Our research introduces Reasoning Trace Distillation (RTD), a framework that decomposes teacher chain of thought into atomic steps, aligns student representations at step boundaries, and introduces a reasoning coherence loss function that penalises transitions deviating from the teacher's reasoning trajectory. With curriculum-scheduled training progressing from single-step to multi-step problems, RTD improves full-chain accuracy on four-step-and-above problems by 18.7 percentage points over standard KD when distilling from a 70B teacher to an 8B student. This blog presents the full methodology, experiments, and findings.

The Reasoning Distillation Gap: Why Standard KD Fails

To understand why chain of thought distillation fidelity collapses on multi-step tasks, we must examine how reasoning errors propagate in distilled models. When a student processes a four-step reasoning chain, its hidden state representations progressively diverge from the teacher's trajectory. We term this phenomenon coherence drift. After step one, the student's hidden state aligns well with the teacher's. By step four, the accumulated drift pushes the student's state into a representational region where the correct next-step transition is inaccessible.

We measured this drift by computing centred kernel alignment between teacher and student hidden states at each step boundary across 3,200 reasoning chains from GSM8K. At step one, CKA similarity averages 0.89. At step two, 0.81. At step three, 0.72. At step four, 0.58. This monotonic degradation explains the compounding failure. The student is not making independent errors but progressively losing alignment with the teacher's reasoning trajectory.

Existing approaches to improving knowledge distillation reasoning do not address this mechanism directly. FitNets-style intermediate matching aligns representations at fixed network layers rather than reasoning step boundaries, applying a spatial alignment strategy to what is fundamentally a temporal coherence problem. The teacher's layer 16 representations do not correspond to any particular reasoning step, so aligning at this layer provides no guarantee of step-level coherence. Chain of thought fine-tuning, where the student trains on teacher-generated reasoning traces, teaches the surface form of reasoning without constraining internal representation dynamics. The student learns to produce text that looks like reasoning without being required to maintain the internal state trajectory that makes reasoning reliable.

Process reward models score individual reasoning steps but evaluate each step in isolation, providing no gradient signal for the coherence between consecutive steps. Two individually high-scoring steps can still represent a coherence-breaking transition if the student's internal state drifted between them. Step-level distillation losses improve individual step quality but treat each step independently, leaving the multi-step reasoning distillation compounding problem entirely unsolved.
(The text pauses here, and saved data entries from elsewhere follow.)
Relaxed surfaces of PdCaO2 (C2/m)

Miller indices refer to the conventional cell with roughly a = 6.2 Å, b = 3.1 Å, c = 6.0 Å, beta = 120.0°. A slab's termination, or an adsorbate's site, needn't be the most stable one. Unless it was free, the lattice is the bulk crystal's, which may come from another functional.

A (10-1) slab (5 Ca, 10 O and 5 Pd atoms), relaxed in r2SCAN:
20
Lattice="3.0955 0 0 0 5.9442 0 0 0 27.3739" pbc="T T F"
O 0 2.858 7.708
Pd 1.548 1.541 7.96
Ca 1.548 4.453 8.166
O 0 0.221 8.298
O 1.548 4.745 10.454
Ca 0 0.518 10.759
Pd 0 3.474 10.919
O 1.548 2.187 11.322
O 0 0.416 13.163
Ca 1.548 2.117 13.687
Pd 1.548 5.089 13.687
O 0 3.819 14.211
O 1.548 2.048 16.052
Pd 0 0.761 16.455
Ca 0 3.717 16.615
O 1.548 5.434 16.92
O 0 4.014 19.076
Ca 1.548 5.726 19.208
Pd 1.548 2.694 19.414
O 0 1.377 19.666
Relaxed structures: monolayer SnO on NbS2

The learned potential PET-MAD placed the sheet on the contact. DFT then relaxed the sheet and the contact's outer planes.

The sheet on a slab of the contact (Nb32O22S64Sn22), relaxed in r2SCAN+rVV10:
140
Lattice="3.7549 11.2646 0 -11.2646 7.5097 0 0 0 28.9536" pbc="T T F"
S -0.861 1.721 7.089
S -3.677 3.598 7.089
S -0.626 5.006 7.089
S -6.493 5.476 7.089
S -3.442 6.884 7.089
S -9.309 7.353 7.089
S -0.391 8.292 7.089
S -6.258 8.761 7.089
S 2.66 9.7 7.089
S -3.207 10.169 7.089
S -9.074 10.639 7.089
S -0.157 11.578 7.089
S -6.023 12.047 7.089
S -2.973 13.455 7.089
S -8.84 13.924 7.089
S -5.789 15.332 7.089
Nb -1.721 3.442 8.649
Nb 1.33 4.85 8.649
Nb -4.537 5.319 8.649
Nb -1.486 6.728 8.649
Nb -7.353 7.197 8.649
Nb 1.565 8.136 8.649
Nb -4.303 8.605 8.649
Nb -10.169 9.074 8.649
Nb -1.252 10.013 8.649
Nb -7.119 10.482 8.649
Nb 1.799 11.421 8.649
Nb -4.068 11.89 8.649
Nb -1.017 13.299 8.649
Nb -6.884 13.768 8.649
Nb -3.833 15.176 8.649
Nb -6.649 17.053 8.649
S -0.861 1.721 10.193
S -3.677 3.598 10.193
S -0.626 5.006 10.193
S -6.493 5.476 10.193
S -3.442 6.884 10.193
S -9.309 7.353 10.193
S -0.391 8.292 10.193
S -6.258 8.761 10.193
S 2.66 9.7 10.193
S -3.207 10.169 10.193
S -9.074 10.639 10.193
S -0.157 11.578 10.193
S -6.023 12.047 10.193
S -2.973 13.455 10.193
S -8.84 13.924 10.193
S -5.789 15.332 10.193
S -5.579 3.76 13.092
S -2.531 5.14 13.098
S -8.416 5.657 13.109
S -5.362 7.032 13.053
S -2.287 8.44 13.114
S -8.197 8.932 13.089
S 0.76 9.843 13.132
S -5.122 10.345 13.091
S -2.064 11.713 13.065
S -4.909 13.618 13.058
S -7.715 15.5 13.135
S -2.747 1.873 13.159
S 0.276 3.282 13.152
S 0.535 6.581 13.181
S -11.215 7.531 13.185
S -7.946 12.233 13.152
Nb -4.467 5.357 14.631
Nb -7.273 7.247 14.629
Nb -4.28 8.585 14.618
Nb -7.083 10.458 14.65
Nb -3.992 11.944 14.614
Nb -0.994 13.273 14.638
Nb -3.799 15.157 14.62
Nb -1.644 3.483 14.705
Nb 1.374 4.817 14.716
Nb -1.449 6.685 14.676
Nb 1.658 8.176 14.725
Nb -10.067 9.112 14.714
Nb -1.179 10.04 14.652
Nb 1.844 11.381 14.716
Nb -6.79 13.809 14.677
Nb -6.603 17.027 14.695
S -2.812 1.886 16.208
S -5.583 3.763 16.166
S -2.586 5.155 16.23
S -8.352 5.649 16.168
S 0.5 6.585 16.249
S -5.349 7.046 16.198
S -2.329 8.445 16.168
S -8.132 8.915 16.235
S -5.087 10.355 16.153
S -2.087 11.716 16.201
S -7.896 12.209 16.219
S -4.854 13.621 16.2
S 0.27 3.278 16.297
S -11.203 7.516 16.261
S 0.706 9.853 16.27
S -7.682 15.482 16.284
Sn -5.428 5.453 19.492
Sn -1.604 5.465 19.541
Sn -5.455 9.184 19.502
Sn -1.62 9.239 19.512
Sn -5.479 12.946 19.535
Sn -1.654 12.988 19.494
Sn -1.61 1.705 19.553
Sn -9.229 9.211 19.575
Sn 2.107 9.213 19.572
Sn -9.197 12.968 19.572
Sn -5.493 16.717 19.552
O -3.539 9.213 20.639
O -1.639 3.591 20.72
O -7.329 5.445 20.66
O -3.52 5.464 20.654
O -9.21 7.32 20.741
O -5.428 7.315 20.694
O -1.641 7.358 20.688
O -7.325 9.185 20.708
O 0.226 9.24 20.742
O -5.445 11.06 20.687
O -1.659 11.119 20.691
O 2.103 11.102 20.742
O -3.569 12.964 20.653
O 0.232 12.99 20.673
O -5.457 14.825 20.707
O -1.67 14.854 20.692
O 0.21 1.705 20.813
O 0.216 5.47 20.789
O 2.083 7.335 20.76
O -9.193 11.084 20.759
O -7.318 12.945 20.754
O -7.318 16.711 20.801
Sn -3.537 3.599 21.849
Sn -3.534 7.342 21.83
Sn -3.549 11.084 21.829
Sn -3.559 14.835 21.841
Sn 0.207 3.593 21.946
Sn -7.31 7.303 21.866
Sn 0.206 7.366 21.917
Sn -7.305 11.053 21.896
Sn 0.212 11.131 21.879
Sn -7.309 14.819 21.929
Sn -7.309 18.593 21.951

Relaxed crystal structures

Na5OsO6 (C2/m), relaxed in r2SCAN+rVV10:
{"group": "C2/m", "cell": {"a": 5.604, "b": 9.634, "c": 5.51, "beta": 110.42}, "sites": [["Os", "2a", 0, 0, 0], ["Na", "4g", 0, 0.3327, 0], ["Na", "2d", 0, 0.5, 0.5], ["Na", "4h", 0, 0.1778, 0.5], ["O", "4i", 0.799, 0, 0.2054], ["O", "8j", 0.2125, 0.1411, 0.2174]]}

NaBa2OsO6 (Fm-3m), relaxed in r2SCAN+rVV10:
{"group": "Fm-3m", "cell": {"a": 8.235}, "sites": [["Os", "4a", 0, 0, 0], ["Na", "4b", 0.5, 0.5, 0.5], ["Ba", "8c", 0.25, 0.25, 0.25], ["O", "24e", 0.2281, 0, 0]]}

Na2OsTaO6 (P21/c), relaxed in r2SCAN+rVV10:
{"group": "P2_1/n", "cell": {"a": 5.39, "b": 5.437, "c": 7.684, "beta": 90.01}, "sites": [["Os", "2b", 0.5, 0, 0], ["Ta", "2c", 0, 0.5, 0], ["Na", "4e", 0.9969, 0.0277, 0.2502], ["O", "4e", 0.0632, 0.4873, 0.2522], ["O", "4e", 0.7053, 0.2896, 0.0321], ["O", "4e", 0.2096, 0.2065, 0.9676]]}

Na2WTcO6 (P21/c), relaxed in r2SCAN+rVV10:
{"group": "P2_1/n", "cell": {"a": 5.363, "b": 5.408, "c": 7.65, "beta": 89.97}, "sites": [["Tc", "2b", 0.5, 0, 0], ["W", "2c", 0, 0.5, 0], ["Na", "4e", 0.9976, 0.0276, 0.2502], ["O", "4e", 0.0603, 0.4879, 0.2461], ["O", "4e", 0.7112, 0.2971, 0.0304], ["O", "4e", 0.2017, 0.212, 0.9689]]}

TcO2 (P21/c), relaxed in r2SCAN+rVV10:
{"group": "P2_1/c", "cell": {"a": 5.674, "b": 4.812, "c": 5.496, "beta": 121.39}, "sites": [["Tc", "4e", 0.2371, 0.9919, 0.0173], ["O", "4e", 0.1171, 0.1958, 0.2425], ["O", "4e", 0.3909, 0.6791, 0.2943]]}

Na3MnO4 (Pmn21), relaxed in r2SCAN+rVV10:
{"group": "Pmn2_1", "cell": {"a": 6.991, "b": 6.029, "c": 5.437}, "sites": [["Na", "4b", 0.2434, 0.3243, 0.986], ["Na", "2a", 0.5, 0.8474, 0.9831], ["Mn", "2a", 0, 0.8217, -0.0019], ["O", "4b", 0.2005, 0.6897, 0.9005], ["O", "2a", 0, 0.089, 0.9031], ["O", "2a", 0.5, 0.1835, 0.8078]]}

Na2MoTcO6 (P21/c), relaxed in r2SCAN+rVV10:
{"group": "P2_1/n", "cell": {"a": 5.362, "b": 5.396, "c": 7.636, "beta": 89.98}, "sites": [["Tc", "2b", 0.5, 0, 0], ["Mo", "2c", 0, 0.5, 0], ["Na", "4e", 0.9974, 0.0235, 0.2501], ["O", "4e", 0.0562, 0.4906, 0.2473], ["O", "4e", 0.7156, 0.2895, 0.0283], ["O", "4e", 0.2097, 0.2161, 0.9713]]}

Na2WTcO6 (R3), relaxed in r2SCAN+rVV10:
{"group": "R3", "cell": {"a": 5.267, "c": 15.406}, "sites": [["Tc", "3a", 0, 0, 0.16], ["W", "3a", 0, 0, 0.8438], ["Na", "3a", 0, 0, 0.3615], ["Na", "3a", 0, 0, 0.6425], ["O", "9b", 0.3371, 0.0517, 0.2392], ["O", "9b", 0.6881, 0.9598, 0.7644]]}

Na2WTcO6 (P21/m), relaxed in r2SCAN+rVV10:
{"group": "P2_1/m", "cell": {"a": 5.406, "b": 7.656, "c": 5.369, "beta": 89.97}, "sites": [["Tc", "2c", 0, 0, 0.5], ["W", "2b", 0.5, 0, 0], ["Na", "2e", 0.0228, 0.25, 1.0008], ["Na", "2e", 0.5294, 0.25, 0.5018], ["O", "2e", 0.4882, 0.25, 0.0582], ["O", "2e", 0.9891, 0.25, 0.4475], ["O", "4f", 0.3008, 0.028, 0.7123], ["O", "4f", 0.2127, 0.9717, 0.1979]]}
Relaxed structures: TiHf2S6

Sheets with different numbers of (0001) layers were taken from layered TiHf2S6, stacked as in the bulk. Each sheet stands free in vacuum, and its atoms and in-plane lattice relaxed.

A sheet of TiHf2S6 (P-31m), 1 layer, relaxed in r2SCAN+rVV10 (VASP):
9
Lattice="6.1658 0 0 -3.0829 5.3397 0 0 0 15.8848" pbc="T T F"
S 4.174 0 6.518
S 0.996 1.725 6.518
S -2.087 3.615 6.518
Ti 0 0 7.942
Hf 3.083 1.78 7.942
Hf 0 3.56 7.942
S 1.992 0 9.367
S -0.996 1.725 9.367
S 2.087 3.615 9.367

A sheet of TiHf2S6 (P-31m), 1 layer, relaxed in rev-vdW-DF2 (VASP):
9
Lattice="6.1444 0 0 -3.0722 5.3212 0 0 0 15.8848" pbc="T T F"
S 4.162 0 6.502
S 0.991 1.717 6.502
S -2.081 3.604 6.502
Ti 0 0 7.942
Hf 3.072 1.774 7.942
Hf 0 3.547 7.942
S 1.983 0 9.383
S -0.991 1.717 9.383
S 2.081 3.604 9.383

A sheet of TiHf2S6 (P-31m), 2 layers, relaxed in r2SCAN+rVV10 (VASP):
18
Lattice="6.1635 0 0 -3.0818 5.3378 0 0 0 21.6564" pbc="T T F"
S 4.176 0 6.475
S 0.994 1.721 6.475
S -2.088 3.617 6.475
Ti 0 0 7.922
Hf 3.082 1.779 7.89
Hf 0 3.559 7.89
S 1.996 0 9.326
S -0.998 1.728 9.326
S 2.084 3.609 9.326
S 4.168 0 12.331
S 0.998 1.728 12.331
S -2.084 3.609 12.331
Ti 0 0 13.734
Hf 3.082 1.779 13.766
Hf 0 3.559 13.766
S 1.987 0 15.181
S -0.994 1.721 15.181
S 2.088 3.617 15.181

A sheet of TiHf2S6 (P-31m), 2 layers, relaxed in rev-vdW-DF2 (VASP):
18
Lattice="6.1414 0 0 -3.0707 5.3186 0 0 0 21.6564" pbc="T T F"
S 4.168 0 6.495
S 0.986 1.709 6.495
S -2.084 3.61 6.495
Hf 3.071 1.773 7.916
Hf 0 3.546 7.916
Ti 0 0 7.979
S 1.99 0 9.379
S -0.995 1.724 9.379
S 2.076 3.595 9.379
S 4.151 0 12.278
S 0.995 1.724 12.278
S -2.076 3.595 12.278
Ti 0 0 13.677
Hf 3.071 1.773 13.74
Hf 0 3.546 13.74
S 1.973 0 15.161
S -0.986 1.709 15.161
S 2.084 3.61 15.161

Relaxed structures: LaYO3

One point defect at a time was put into LaYO3: Y vacancy; O interstitial. The perfect cell has 30 atoms. Its lattice was held, and the atoms relaxed.

A neutral Y vacancy in LaYO3 (P3m1), 30-atom cell, spin-polarized, relaxed in PBEsol (VASP):
29
Lattice="5.6689 -3.2729 0 -5.6689 -3.2729 0 0 0 -11.8235" pbc="T T T"
O -1.576 -3.456 -10.503
Y 3.863 -2.358 -10.299
Y 0.192 -2.172 -10.299
O 1.976 -3.21 -9.686
O -0.015 -0.111 -9.686
O -1.857 -5.324 -8.088
O -0.099 -2.28 -8.088
O -3.677 -2.244 -7.571
La 1.916 -3.268 -7.349
La 0.007 -0.03 -7.349
La -1.836 -3.307 -7.015
O 3.889 -4.082 -5.866
O 1.698 -1.332 -5.865
O 0.065 -4.404 -5.799
O -1.988 -3.219 -4.468
Y 1.776 -5.392 -4.408
Y -0.01 -2.158 -4.372
Y 3.751 -2.19 -4.372
O 1.871 -3.268 -3.85
O 5.653 -3.264 -3.851
O -1.929 -5.276 -2.2
O -3.75 -2.202 -2.197
O -0.177 -2.242 -2.2
La 1.861 -3.257 -1.425
La 5.638 -3.261 -1.425
La -2.003 -3.211 -1.041
O 3.903 -4.065 -0.091
O 1.691 -1.353 -0.09
O -0.073 -4.326 -0.046

A neutral O interstitial in LaYO3 (P3m1), 30-atom cell, relaxed in PBEsol (VASP):
31
Lattice="5.6689 -3.2729 0 -5.6689 -3.2729 0 0 0 -11.8235" pbc="T T T"
O -0.116 -4.41 -11.8
O 1.792 -1.168 -11.8
O -1.457 -0.841 -11.306
Y -1.871 -5.412 -10.16
Y -3.813 -2.201 -10.175
Y 0.047 -2.187 -10.16
O 1.91 -3.291 -9.746
O -1.895 -3.246 -9.746
O -5.635 -3.253 -9.649
O -3.788 -2.187 -7.955
O -0.013 -2.197 -7.975
O 3.76 -2.186 -7.975
La -1.913 -3.289 -7.206
La 1.864 -3.285 -7.206
La -0.01 -0.006 -7.195
O -0.042 -4.38 -5.862
O 1.855 -1.119 -5.862
O -1.948 -1.125 -5.791
Y 3.688 -2.269 -4.38
Y -3.85 -2.223 -4.387
Y -0.121 -2.218 -4.38
O -0.061 -0.035 -3.956
O -1.975 -3.371 -3.923
O 1.762 -3.298 -3.923
O 3.677 -2.335 -2.178
O -3.873 -2.236 -2.216
O -0.184 -2.194 -2.178
La -2.001 -3.436 -1.437
La 1.693 -3.288 -1.437
La -0.037 -0.021 -1.402
O -2.564 -1.48 -0.181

The deployment consequence is severe and increasingly relevant. Organisations distill large models to reduce inference costs and latency, but if the distilled model fails on complex reasoning while handling simple queries well, the system becomes unreliable in a particularly dangerous way. Failure modes that correlate with query difficulty mean the system fails precisely when the stakes are highest and when the user most needs reliable output.

Reasoning Trace Distillation: Methodology

Reasoning Trace Distillation: Methodology

Core Insight

The fundamental insight behind RTD is that reasoning capability resides not in individual token predictions but in representation trajectory. A model reasons well when its hidden state follows a coherent path through representation space, where each transition enables the correct subsequent step. Standard KD optimises positional accuracy. RTD optimises trajectory fidelity. This shift changes what the student learns from producing correct tokens to maintaining a reasoning-compatible internal state across steps.

[Numbered List Image Title: Core Components of Reasoning Trace Distillation 01: Teacher Reasoning Decomposition 02: Step-Boundary Representation Alignment 03: Reasoning Coherence Loss 04: Curriculum-Scheduled Training 05: Coherence-Aware Evaluation]

Teacher Reasoning Decomposition

RTD first decomposes teacher reasoning chains into atomic steps with annotated boundaries. A step boundary is the token position where one logical deduction concludes and the next begins. We implement detection using a lightweight classifier trained on 4,500 manually annotated chains, operating on teacher hidden states to identify positions where the representation shifts direction discontinuously. The classifier achieves 94.1 percent F1 on held-out annotations. At each boundary, we extract the teacher's hidden state as a snapshot, producing a sequence h_T_1 through h_T_k for a k-step chain.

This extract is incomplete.